A third album which stops short of revealing the man behind the mouse.
Alex Denney 2010
Ten years into the new millennium and the fate of the superstar DJ is in even ruder health than it was at the tail end of the last one. Swedish House Mafia, David Guetta, Basshunter, Magnetic Man — all are capitalising on pop’s resurgent interest in European club sounds, rudely scraping back chairs at the charts’ top table in the process.
deadmau5 alias Joel Zimmerman sits squarely in that category. The Toronto DJ has vaulted his way to celebrity status with two albums of enormodome electro house cuts, plus a leg-up from progressive don Pete Tong. His image has no doubt helped, too — he wears an outsized mouse head onstage, making headphones rather difficult.
2009’s sophomore For Lack of a Better Name was a big hit, spawning top 20 hit Ghosts ‘n’ Stuff. But Zimmerman had even grander schemes in mind, and 4x4=12 arrives touted as his first ‘artist’ record, a potential unmasking of the DJ persona that promises a break from strictly floor-bound thrills.

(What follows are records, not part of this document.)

With r²SCAN+rVV10, we obtain for BaTiS₄ in C2/c an electron effective mass at 10° from the c axis of 1.8 m_e, a me* (10° from a*) of 4.9 m_e and an electron effective mass along b of 6.5 m_e.
With r²SCAN, we obtain for CsPaTeO₆ in Imma an electron effective mass along [100] of 1.6 m_e, an electron effective mass along b of 2.1 m_e and an electron effective mass me* along the c direction of 2.4 m_e.
With r²SCAN+rVV10, we obtain for K₂Cr₂UTe₆ in C2/m an electron effective mass along [100] of 0.70 m_e, an electron effective mass along b of 0.92 m_e and an out-of-plane (⊥ ab) electron effective mass m* of 12 m_e.
With r²SCAN+U, we obtain for Ba₃GdFe₂O₉ in P3m1 an electron effective mass in the ab plane of 2.5 m_e and an electron effective mass me* along the c direction of 12 m_e.
Calculations on Ag₄SCl₂ in P2₁/m with r²SCAN+rVV10 yield an electron effective mass along [100] of 0.31 m_e, an electron effective mass along b of 0.47 m_e and an out-of-plane (⊥ ab) electron effective mass m* of 0.86 m_e.
Calculations on Ra3ZnGe2O8 in P-3m1 with r²SCAN yield an electron effective mass in the ab plane of 0.32 m_e and an electron effective mass me* along the c direction of 0.35 m_e.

Alas, the reality is less exciting than that: the third deadmau5 album turns out to be a solidly crafted club record with only the most fleeting of nods towards creating something more expansive. Opener and single Some Chords does at least reference genre innovators — it has the coolly pressurised glide of Daft Punk’s early productions, even if it does sound less like jetting about in the aircraft of the future than way back when.
Sofi Toufa spits a sassy vocal over Sofi Needs a Ladder’s rudely electro-tinged techno, but by the time A City in Florida rolls around the thwacking, 4/4 pulse has become a deadening thing and imagination seems in short supply, right down to the needle-approaching-red build somewhere in the middle. Depressingly, it’s a trick Zimmerman sees fit to repeat on the Mr Oizo-ish Bad Selection. That rather anonymous interlude is bookended by highlight Animal Rights, which has the delinquent, electro-funk feel of the best Justice stuff and provides much needed respite.
There are more contemporary sounds here, too. Raise Your Weapons lurches suddenly from vocal-led, ambient house into the dentist-drill arsenal of sounds more commonly associated with Benga, and One Trick Pony is similarly dubstep of intent but with a supremely annoying ‘flow’ courtesy of the aforementioned Ms Toufa.
It’s a colourful grab-bag, but Zimmerman’s ear for stock clubland dynamics means that while 4x4=12 barely breaks sweat whomping the listener into submission, it also stops way short of revealing the man behind the mask.